(Task to complete)
Could you print exactly the lines of the listing below, starting at the line that has "rhombohedral Cd₃HgS₃Te &" and ending at the line that has "thortveitite-type indium disilicate", and only those lines?

(Data provided)
First-principles data

* interstitial H near the interface of Si3N4 on Si(001), 1.6 Å into the Si from interface 2, bonded to 2 Si at charge +1, bonded to 1 Si at charge -1: r²SCAN (remark: one site in one model; one charge is only metastable; the same calculation in HSE06 missed its lab check) E(+1/0) − E$_{V}$, with E$_{V}$ of Si 0.93 eV, E(+1/-1) − E$_{V}$, with E$_{V}$ of Si 0.84 eV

DFT results

We ran r²SCAN+rVV10 on the rubidium potassium thallium chloride RbK2Tl2Cl5 in Immm and found that its closest K–Cl contact distance is 3.11 angstrom, its closest Rb–Cl contact distance is 3.17 angstrom and its closest Tl–Cl contact distance is 3.17 angstrom. When Mo15Se19 in P63/m is calculated with r²SCAN, the closest Mo–Se contact distance is 2.53 angstrom. When the cesium nickel chloride Cs2NiCl6 in Fm-3m is calculated with r²SCAN+U+rVV10, the closest Ni–Cl contact distance is 2.24 angstrom and the closest Cs–Cl contact distance is 3.56 angstrom. When Ca4Zn intermetallic in I4/mmm is calculated with r²SCAN, the closest Ca–Zn contact distance is 3.19 angstrom and the first-neighbor distance r(Ca–Ca) is 3.50 angstrom.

scalar-relativistic r²SCAN gives an isolated pair of neutral Ar and Cu atoms (lowest electronic state found, the interaction energy over the bare nuclei's repulsion) (remark: not checked against measurements) a ratio of the interatomic potential to the unscreened nuclear Coulomb repulsion at 1.8 Å of 0.000400, a ratio of the interatomic potential to the unscreened nuclear Coulomb repulsion at 2 Å of 0.000170, a ratio of the interatomic potential to the unscreened nuclear Coulomb repulsion at 2.2 Å of 7.5e-05, a ratio of the interatomic potential to the unscreened nuclear Coulomb repulsion at 2.4 Å of 3.52e-05, a ratio of the interatomic potential to the unscreened nuclear Coulomb repulsion at 2.6 Å of 1.66e-05 and a ratio of the interatomic potential to the unscreened nuclear Coulomb repulsion at 2.8 Å of 6.38e-06.
scalar-relativistic r²SCAN gives an isolated neutral B–As atom pair (pair potential normalized to the Coulomb repulsion of the bare nuclei, lowest electronic state obtained) (remark: not checked against measurements) a ratio of the interatomic potential to the unscreened nuclear Coulomb repulsion at 0.35 Å of 0.143, a ratio of the interatomic potential to the unscreened nuclear Coulomb repulsion at 0.4 Å of 0.118, a ratio of the interatomic potential to the unscreened nuclear Coulomb repulsion at 0.45 Å of 0.0951, a ratio of the interatomic potential to the unscreened nuclear Coulomb repulsion at 0.5 Å of 0.0766, a ratio of the interatomic potential to the unscreened nuclear Coulomb repulsion at 0.6 Å of 0.0508 and a ratio of the interatomic potential to the unscreened nuclear Coulomb repulsion at 0.7 Å of 0.0350.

Formula; Symmetry; Functional; Energy relative to the composition-weighted average of InO and AlO in their I4/mmm forms [meV/atom]
AlInO2; I4mm; OFR2; -29.31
nitratine (NaNO<sub>3</sub>) (R-3c) / GLLB-SC / electron effective mass m* 3.42 mₑ
YTaO<sub>4</sub> (I-4m2), fixed ScTaO<sub>4</sub> cell / vdW-DF2 (remark: doubtful) / electron effective mass m* 0.46 mₑ
Si<sub>6</sub>Ge<sub>5</sub>Sn (Cm) / GLLB-SC / electron effective mass m* 0.08 mₑ
PbCdI₄ (P3m1) / r2SCAN+rVV10 / electron effective mass m* 0.52 mₑ
6H-SiC / PBE / electron effective mass m* 0.50 mₑ [experiment: electron mass 0.61 m_e (6H)]
SnSi<sub>7</sub>C<sub>8</sub> (Cm), shear strain of +1.5% between the [001] and [010] directions / LAK / electron effective mass m* 0.37 mₑ
Cs<sub>4</sub>CdNi<sub>3</sub>F<sub>12</sub> (R-3m), under biaxial strain of +1.2% in the (0001) plane / r2SCAN (remark: doubtful) / electron effective mass m* 6.80 mₑ
Mg<sub>2</sub>HfTiO<sub>6</sub> (P4/mmm) / r2SCAN / electron effective mass m* 0.33 mₑ
Mg<sub>2</sub>GeSiO<sub>6</sub> (Cc) / AM05 / electron effective mass m* 0.42 mₑ
zinc-blende AlP / PBEsol / electron effective mass m* 0.32 mₑ
As<sub>5</sub>P<sub>3</sub>O<sub>12</sub> (P1) / PBE+D3(BJ) / electron effective mass m* 1.13 mₑ
Cs₂NaAlCl₆ (Fm-3m, No. 225), -3% (001) biaxial strain / PBE+D3(BJ) / electron effective mass m* 0.44 mₑ
MgSiN2 (P3m1) / mBJ / electron effective mass m* 0.33 mₑ
Ga<sub>4</sub>B<sub>3</sub>P<sub>7</sub> (Cm), uniaxial [001] strain of -1.5% / GLLB-SC / electron effective mass m* 0.35 mₑ
BaCaHf<sub>2</sub>O<sub>6</sub> (Amm2) / TPSS / electron effective mass m* 0.68 mₑ
In2GaAl3N6 (P3m1), at 5 GPa / PBEsol+D3(BJ) / electron effective mass m* 0.18 mₑ
HgZn<sub>3</sub>S<sub>4</sub> (P3m1), shear strain of +2.25% between the [1-100] and [11-20] directions / r2SCAN / electron effective mass m* 0.17 mₑ
ScGa<sub>2</sub>Al<sub>2</sub>N<sub>5</sub> (R3m) / PBEsol / electron effective mass m* 0.24 mₑ
PbF<sub>2</sub> (Fm-3m) / PBEsol / electron effective mass m* 0.68 mₑ
MgCdZn<sub>2</sub>O<sub>4</sub> (Amm2), uniaxial [010] strain of -0.8% / r2SCAN / electron effective mass m* 0.23 mₑ
cubic K<sub>2</sub>SiF<sub>6</sub>, uniaxial [001] strain of -1.6% / PBE / electron effective mass m* 0.57 mₑ
KScHf<sub>2</sub>O<sub>6</sub> (Amm2), at p = 2.5 GPa / GLLB-SC / electron effective mass m* 2.26 mₑ
GaBN<sub>2</sub> (Pmm2) / r2SCAN+D3(BJ) / electron effective mass m* 0.47 mₑ
Hf<sub>2</sub>ZrTiO<sub>8</sub> (Amm2) / PBE (remark: doubtful) / electron effective mass m* 1.34 mₑ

{"formula": "AgAuBi2Sr2", "sg": "P-6m2, no. 187", "xc": "HSE06", "calculated band-gap energy (incl. SOC) [eV]": 0.00}
{"formula": "FeAuTe4", "sg": "C2/m", "xc": "r2SCAN+rVV10", "average volume per atom [Å^3/atom]": 25}
{"formula": "Cu2F9K3Pb", "sg": "P-3m1, no. 164", "xc": "r2SCAN", "magnetization [T]": 0.10, "spin polarization ratio at the Fermi level [%]": -100}
{"formula": "Ga4TbTi2", "sg": "I4/mmm, no. 139", "xc": "r2SCAN", "5d-projected local density of states at the Fermi level per eV per terbium atom": 0.45, "3d-projected local density of states at the Fermi level per eV per titanium atom": 1.06, "4s-projected local density of states at the Fermi level per eV per gallium atom": 0.019, "4p-projected local density of states at the Fermi level per eV per gallium atom": 0.20}
{"formula": "LaPt3Sb", "sg": "I4mm", "xc": "r2SCAN", "density of electronic states at ε_F [per eV per atom]": 0.52}
{"formula": "MoTa2Ti6", "sg": "P-3, no. 147", "xc": "r2SCAN", "calculated band-gap energy (incl. SOC) [eV]": 0.00}
{"formula": "Ca2Ga2Rh5Sn", "sg": "P4/mbm, no. 127", "xc": "r2SCAN", "average volume per atom [Å^3/atom]": 17}
{"formula": "Rh3P2", "sg": "P-4m2", "xc": "r2SCAN", "avg. Bader charge (Rh) [e]": 0.00, "avg. Bader charge (P) [e]": -0.01}
{"formula": "K6SeTe2", "sg": "Immm, no. 71", "xc": "r2SCAN+rVV10", "average QTAIM atomic volume of K [Å³]": 25.3, "average QTAIM atomic volume of Te [Å³]": 70.4, "average QTAIM atomic volume of Se [Å³]": 57.4}
{"formula": "Fr2I6LiYb", "sg": "Fm-3m, no. 225", "xc": "HSE06", "calculated E_g [eV]": 1.2}
{"formula": "Pd4Pt4Sb", "sg": "I4/mmm, no. 139", "xc": "r2SCAN", "spectral width of the indefinite-permittivity range [eV]": 0.00, "average imaginary part of the interband relative permittivity (800–2500 nm)": 59}
{"formula": "BiNbO4", "sg": "C2/c, no. 15", "xc": "r2SCAN shifted to the HSE06 gap", "refractive index extrapolated to infinite wavelength": 2.36, "optical dielectric constant": 5.59, "n(589 nm)": 2.47, "Δn(λ → ∞)": 0.191, "Δn(589 nm)": 0.225, "V-number": 18}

Computed values

Pt-Pd-Al compound Pt8PdAl2 in P-1, neutral platinum vacancy (site 4 of 4), vs. pure elements, 33 atoms/cell | SOGGA (remark: doubtful: it includes the strain energy of another functional's geometry) | defect formation energy: 1.84 eV
Co-Ni compound Co8Ni3 in C2/m | r2SCAN+rVV10 (remark: doubtful: it includes the strain energy of another functional's geometry) | energy of formation: -0.02 eV/atom
zirconium iridium platinum silicide Zr2Ir3PtSi4 in P-4m2 | DFT (r2SCAN) | density of states within about 0.4 eV of the Fermi level: 0.356 states/eV per atom
CoCl3 in R-3, sheet, 2 layers | r2SCAN+rVV10 | electron affinity: 5.42 eV
Ga2GeBi in I-42d, (1 1 0) slab, slab thickness = 4.2 Å | r2SCAN+SOC | density of states within about 0.2 eV of the Fermi level: 0.219 states/eV per atom
Ru-Ir-Cu-Al compound RuIrCu2Al8 in C222 | HISS | density of states within about 0.4 eV of the Fermi level: 0.299 states/eV per atom
titanium aluminum tin carbide Ti6AlSnC2 in Fm-3m | DFT (PBEsol) | volume: 14.5 Å³/atom
Ru-Pt-Ga compound Ru2PtGa3, (010) thin film, slab thickness ca. 13 Å, Miller indices {110} referred to the underlying cubic lattice | hybrid DFT (HSE06) | calculated band gap: 0.00 eV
Computed values

When a FeB-type titanium monosilicide(100) slab in Pnma, #62 (16.1 Å thin film) is calculated with PBE (remark: doubtful: it includes the strain energy of another functional's geometry), the surface energy σ is 2.38 J m-2.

Computed values

Formula & Symmetry & System & Method & Result & experimental value \\
\hline
hexagonal Gd2O3 & P-3m1 & +5.4% shear strain between [11-20] and [1-100] & PBEsol+SOC & total magnetic moment per atom 2.8 μB/atom & - \\
Cd2ZnTe3 & P3m1 & - & DFT (PBEsol) & density ρ 5.805 g/cm^3; mean NN distance 2.727 Å; a 4.486 Å; c lattice constant 22.09 Å; average nearest-neighbor distance at the 4-coordinate Te site 2.754 Å & - \\
zinc-blende CdSe & F-43m & - & rev-vdW-DF2 & ΔE$_f$ -0.6 eV atom⁻¹ & CdSe (α, P63mc): formation enthalpy -139 kJ/mol, or -0.7203 eV/atom (298.15 K, from vapour pressure at 813-1013 K, Knudsen effusion) \\
S2 Se1 Te1 Ti2 & Cm & 1 GPa & r2SCAN+D3(BJ) & N(E) within ~0.2 eV of E$_F$ 0.272 states/eV per atom & - \\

First-principles data

formula & symmetry & case & method & result \\
\hline
CoCuSn4 & P4/mmm & - & MACE-MPA-0 (machine-learned potential) & lowest optical phonon at the zone centre (negative if imaginary) 53.85 cm⁻¹ \\
tetragonal LaIrSb & I4₁md & - & PBEsol & lowest optical phonon at the zone centre (negative if imaginary) 53.96 cm⁻¹; resistivity from phonons at 300 K (in the basal plane) 93.96 μΩ cm; resistivity from phonons at 300 K (along c) 164.0 μΩ cm; electron-phonon coupling constant λ 0.603; electrons' mean free path at 300 K 2.628 nm \\
rhombohedral Rb₃TaSeTe₃ & R3m & on the lattice of K3TaSeTe3 & r²SCAN & lowest optical phonon at the zone centre (negative if imaginary) 38.29 cm⁻¹; mean electronic relative permittivity 4.667; long-wavelength refractive index (mean over directions) 2.160 \\
Heusler TiFe₂Sn & Fm3̄m & - & MACE-MPA-0 (machine-learned potential) & lowest optical phonon at the zone centre (negative if imaginary) 227.6 cm⁻¹ \\
cubic MgTiZnPt & F4̄3m & - & MACE-MPA-0 (machine-learned potential) & lowest optical phonon at the zone centre (negative if imaginary) 88.37 cm⁻¹ \\
rhombohedral Cd₃HgS₃Te & R3m & - & Stillinger-Weber (force field) & lowest optical phonon at the zone centre (negative if imaginary) 85.61 cm⁻¹ \\
WTiSiN & Pmm2 & - & PET-MAD-S 1.6 (machine-learned potential) & lowest optical phonon at the zone centre (negative if imaginary) 171.4 cm⁻¹ \\
thortveitite-type indium disilicate & - & +2% uniaxial strain along [001], other dimensions held & PBEsol & lowest optical phonon at the zone centre (negative if imaginary) 105.9 cm⁻¹ \\
hexagonal InBiO₂ & P6₃/mmc & - & HSE06 & lowest optical phonon at the zone centre (negative if imaginary) 36.90 cm⁻¹ \\
trigonal Ca₂SnTe₃ & P3̄m1 & - & optB88-vdW & lowest optical phonon at the zone centre (negative if imaginary) 51.45 cm⁻¹ \\
hexagonal TlGaSSe & P6₃mc & - & rVV10 & lowest optical phonon at the zone centre (negative if imaginary) 15.89 cm⁻¹ \\
hexagonal Na₃Sr₃AsSb₂ & P6̄2m & - & HSE06 & lowest optical phonon at the zone centre (negative if imaginary) 84.12 cm⁻¹ \\
Sn2S2SeTe & P3m1 & +1% uniaxial strain along [1-100], other dimensions held & r2SCAN+D3(BJ) & lowest optical phonon at the zone centre (negative if imaginary) 22.45 cm⁻¹ \\
tetragonal Ca₁₀CuAg & I4/mmm & +2.4% biaxial strain in the (110) plane & r²SCAN & lowest optical phonon at the zone centre (negative if imaginary) 43.43 cm⁻¹ \\
1T-NbSe2 & P-3m1 & +1.5% uniaxial strain along [1-100] & optPBE-vdW & lowest optical phonon at the zone centre (negative if imaginary) 142.2 cm⁻¹ \\
cubic VRhSb & F4̄3m & at 5 GPa & r²SCAN & lowest optical phonon at the zone centre (negative if imaginary) 212.2 cm⁻¹ \\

crystal; space group; case; experiment; functional; remark; net magnetization [μB/atom]
hexagonal MnS; P6₃/mmc; -; -; DFT-PBEsol; not the ground state; 1.02
tetragonal CeCu₂Ge₂; I4/mmm; -; -; DFT (LDA); -; 0.09
tetragonal MgCd₂Mn₃Te₆; P4/mmm; at 1 GPa; -; DFT (LDA); -; 1.15
monoclinic HfTiV₂O₈; Pm; -; -; PBE+U; -; 0.17
PtFeCo3Ni3; P4mm; -; -; DFT (LDA); -; 1.24
VSe₂; -; free-standing 2D crystal, +1% biaxial strain in its plane; -; DFT-HSE06; "not the ground state; doubtful"; 0.34
lambda-NdBO₃; -; at 3 GPa; -; DFT-PBEsol; -; 0.60
InSbNi2O6; R3; +1% biaxial strain in the (0001) plane; -; DFT-r2SCAN; -; 0.00
Fe2CoPdNi4; Pmmm; -2.25% uniaxial strain along [010]; -; DFT-PBEsol; -; 1.29
monoclinic RuCoNi; P2₁/m; +1.5% biaxial strain in the (100) plane, other dimensions held; -; vdW-DF2; -; 0.57
cubic VFeCoGe; F4̄3m; -; VFeCoGe (alloy, Im-3m): saturation moment per atom 0.4481 μB (100 K, magnetization isotherm to 3 T); DFT (LDA); -; 0.48
monoclinic V₂WTiO₈; Pm; on the lattice of Hf2WTiO8; -; DFT (LDA); -; 0.29
Ni; Im-3m; -; Ni (bcc, Im-3m): saturation moment per atom 0.52 μB (film under 3.5 nm thick on GaAs(001)); WC; -; 0.57
MnGaGe; P4/nmm; +1% biaxial strain in the (100) plane, other dimensions held; unstrained MnGaGe (P4/nmm): saturation moment per atom 0.5533 μB (4.2 K, saturation magnetization); DFT-PBE; -; 0.69
TiVO4; Pc; +2.25% biaxial strain in the (001) plane, other dimensions held; -; DFT-PBE; -; 0.17
triclinic Hg₃FeO₃F₃; P1; -; -; PBE+U; -; 0.00
hexagonal TiNbCo₆; P6̄m2; -; -; DFT-PBEsol; -; 0.00
tetragonal Fe₂CoNi; I4̄m2; +2.4% uniaxial strain along [110]; -; DFT-PBEsol; -; 1.82
tetragonal Co₂Cu; I4/mcm; -; -; DFT-PBEsol; -; 1.10
tetragonal TaMoIn₆; P4/mmm; -; -; DFT-PBE; -; 0.12
tetragonal VWO₅; I4mm; at 12 GPa; -; DFT-PBE; -; 0.02
cubic KNaVF₆; F4̄3m; +1% biaxial strain in the (001) plane; -; rSCAN; -; 0.11
rhombohedral Mn₂Co₄GaPb; R3̄m; -; -; DFT-PBEsol; -; 1.15
trigonal HfVTiO₆; P3m1; at 10 GPa; -; DFT-HSE06; -; 0.11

(Output for this task)
rhombohedral Cd₃HgS₃Te & R3m & - & Stillinger-Weber (force field) & lowest optical phonon at the zone centre (negative if imaginary) 85.61 cm⁻¹ \\
WTiSiN & Pmm2 & - & PET-MAD-S 1.6 (machine-learned potential) & lowest optical phonon at the zone centre (negative if imaginary) 171.4 cm⁻¹ \\
thortveitite-type indium disilicate & - & +2% uniaxial strain along [001], other dimensions held & PBEsol & lowest optical phonon at the zone centre (negative if imaginary) 105.9 cm⁻¹ \\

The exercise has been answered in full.